A function to re-encode Greek (and other) characters and to remove symbols.

cln(x, level, what, na.rm, case, repl, unlist)

Arguments

x

a vector, list or dataframe

level

optional clean level, either 0 for no-clean, default 1 to most strict 9 (see details)

what

additional characters to clean (optional)

na.rm

remove entries with NA data? (optional and logical)

case

case for text 1 for 1st uppercase, code2 for lowercase, code3 for uppercase (optional)

repl

data frame with text to replace (optional)

unlist

return a vector? (optional and logical, for vector input)

Details

This function is meant to re-encode Greek (and other) characters in the EDH set given either as list format, vector, or a dataframe produced with function edhw for example.

By default, the symbols "?" "*" "+" placed at the end of each record are removed after the re-encoding. However, when level is 0 only re-encoding is performed, and level 2 is either to force an extra iteration in the re-encoding, to remove extra spaces, or what is in what at the end of a record when clean what is invoked. With level 9 all content after an opening parenthesis is removed with all the consequences for the input text.

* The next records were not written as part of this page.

Calculated properties

Task: estimate the GAM result for wurtzite CdSe in #186 (+6.75% [11-20]/[0001] shear strain).
Answer: energy relative to the unstrained cell 5.544 meV/atom and shear stress 0.824 GPa

Task: estimate the DFT-PBEsol result for americium antimonide (AmSb) in #166 (remark: doubtful).
Answer: lattice constant c 10.81 Å

Q: What does PET-OMat-S (machine-learned potential) give for titanium niobium silicide (Ti3NbSi2) in #42?
A: The volume is 15.8 Å³/atom.

Q: What does revM11 give for beta-CsPbBr3?
A: The onset of strong absorption (10 per μm) is 7.577 eV, the reflectance at 589 nm is 6.571 %, the refractive index at 589 nm is 1.689, the extinction coefficient at 589 nm is 0.000, the refractive index at 193 nm is 1.940 and the extinction coefficient at 193 nm is 0.000.

Q: What does hybrid DFT (HSE06) give for titanium aluminum nitride (Ti7AlN2) in #225?
A: The formation energy is -0.91 eV/atom.

Q: What does MS2 give for manganese germanide (Mn2Ge) in #194?
A: The density of states within about 0.2 eV of the Fermi level is 0.554 states/eV per atom, the spin polarisation near the Fermi level is -29.16 % and the largest spin moment on one atom is 2.756 μB.

Q: What does Stillinger-Weber (force field) give for Cd3HgS2Te2 in #6?
A: The lowest optical phonon at the zone centre (negative if imaginary) is 44.35 cm⁻¹.

Task: estimate the TM result for In2S2Te in #71.
Answer: density of states within about 0.2 eV of the Fermi level 0.214 states/eV per atom

Task: estimate the DFT-PBEsol result for intermetallic Ti10TaNb in #12.
Answer: volume 16.8 Å³/atom

Task: estimate the DFT (r2SCAN) result for Zr4GeC2Se in #187.
Answer: density 6.775 g/cm³, mean distance to the nearest neighbour 2.455 Å, lattice constant a 3.414 Å, lattice constant c 13.12 Å and mean distance from the Ge site to its 12 nearest neighbours 3.158 Å

Q: What does DFT-PBEsol give for intermetallic FeNi9Zn2 in #123 ((001) biaxial strain, ε = -2%)?
A: The volume is 10.6 Å³/atom.

Q: What does DFT (LDA) give for La2YIn3S6 in C2/m?
A: The computed smallest direct gap is 1.481 eV.

Q: What does vdW-DF3-opt2 give for L12 AuCu3 in #221?
A: The volume is 13.0 Å³/atom.
Experimentally, it has a volume of 13.08 Å³/atom (diffraction).

Q: What does vdW-DF3-opt1 give for C3H12GaN in #160 (8 GPa) (remark: doubtful)?
A: The electron effective mass is 1.53 m_e.

Q: What does DFT (r2SCAN) give for MoIr3Al2 in P4/mmm?
A: The formation energy is -0.80 eV/atom.

Task: estimate the DFT (r2SCAN) result for rhombohedral Bi in #166.
Answer: lattice constant a 4.535 Å, lattice constant c 12.36 Å, density 9.458 g/cm³, mean distance to the nearest neighbour 3.073 Å, shortest distance from Bi to its first shell of neighbours 3.073 Å and longest distance from Bi to its first shell of neighbours 3.628 Å
In experiments on it, a = 4.546, c = 11.862 Å (hexagonal axes, 298 K, asymmetric X-ray film method) and the density is 9.8 g/cm³ (native bismuth).

Task: estimate the B1WC result for CaRhO6Br in #149 ((0001) biaxial strain, ε = +1.2%).
Answer: computed smallest direct gap 2.543 eV

Q: What does AM05 give for AlB2-type NbB2 in #191?
A: The density of states within about 0.2 eV of the Fermi level is 0.339 states/eV per atom and the mean Fermi velocity is 8.246 10⁵ m/s.

Task: estimate the optPBE-vdW result for intermetallic Ni5Al3 in #156 (FM state).
Answer: magnetic moment 0.16 μB/atom

Q: What does PET-OMAD-S (machine-learned potential) give for Rb2O in Pnma?
A: The bulk modulus is 19 GPa.

Q: What does DFT-PBEsol give for magnesium gallium aluminum oxide (Mg2GaAl3O8) in #160 ((10-10) biaxial strain, ε = -2.4%)?
A: The electron effective mass is 0.35 m_e.

Q: What does DFT-PBEsol give for Tl2NbO3F in I4mm (-0.5% uniaxial strain along [100])?
A: The computed band gap is 1.69 eV.

Q: What does DFT (r2SCAN) give for intermetallic Co7Ni in #225?
A: The formation energy is -0.02 eV/atom.

Q: What does DFT-PBEsol give for yttrium tungsten arsenide (YWAs3) in #11 ((001) biaxial strain, ε = -1%)?
A: The reflectance at 589 nm is 39.93 %, the refractive index at 589 nm is 2.640, the extinction coefficient at 589 nm is 2.081, the refractive index at 193 nm is 1.558 and the extinction coefficient at 193 nm is 1.736.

With repl, is possible to replace a list of text in two columns, for `text to replace' and for `text that replaces'.

Disabling option unlist returns a vector in case that x is also a vector; otherwise, it returns a list with the two versions of the input.

Value

Depending on the input, a vector, list or dataframe.

Author

Antonio Rivero Ostoic

Warning

Encoding more than once the same input requires re-starting the console; otherwise, the re-encoding is not complete.

See also

Examples

# clean Greek characters
cln("Caesar?*+")
#> [1] "Caesar*+"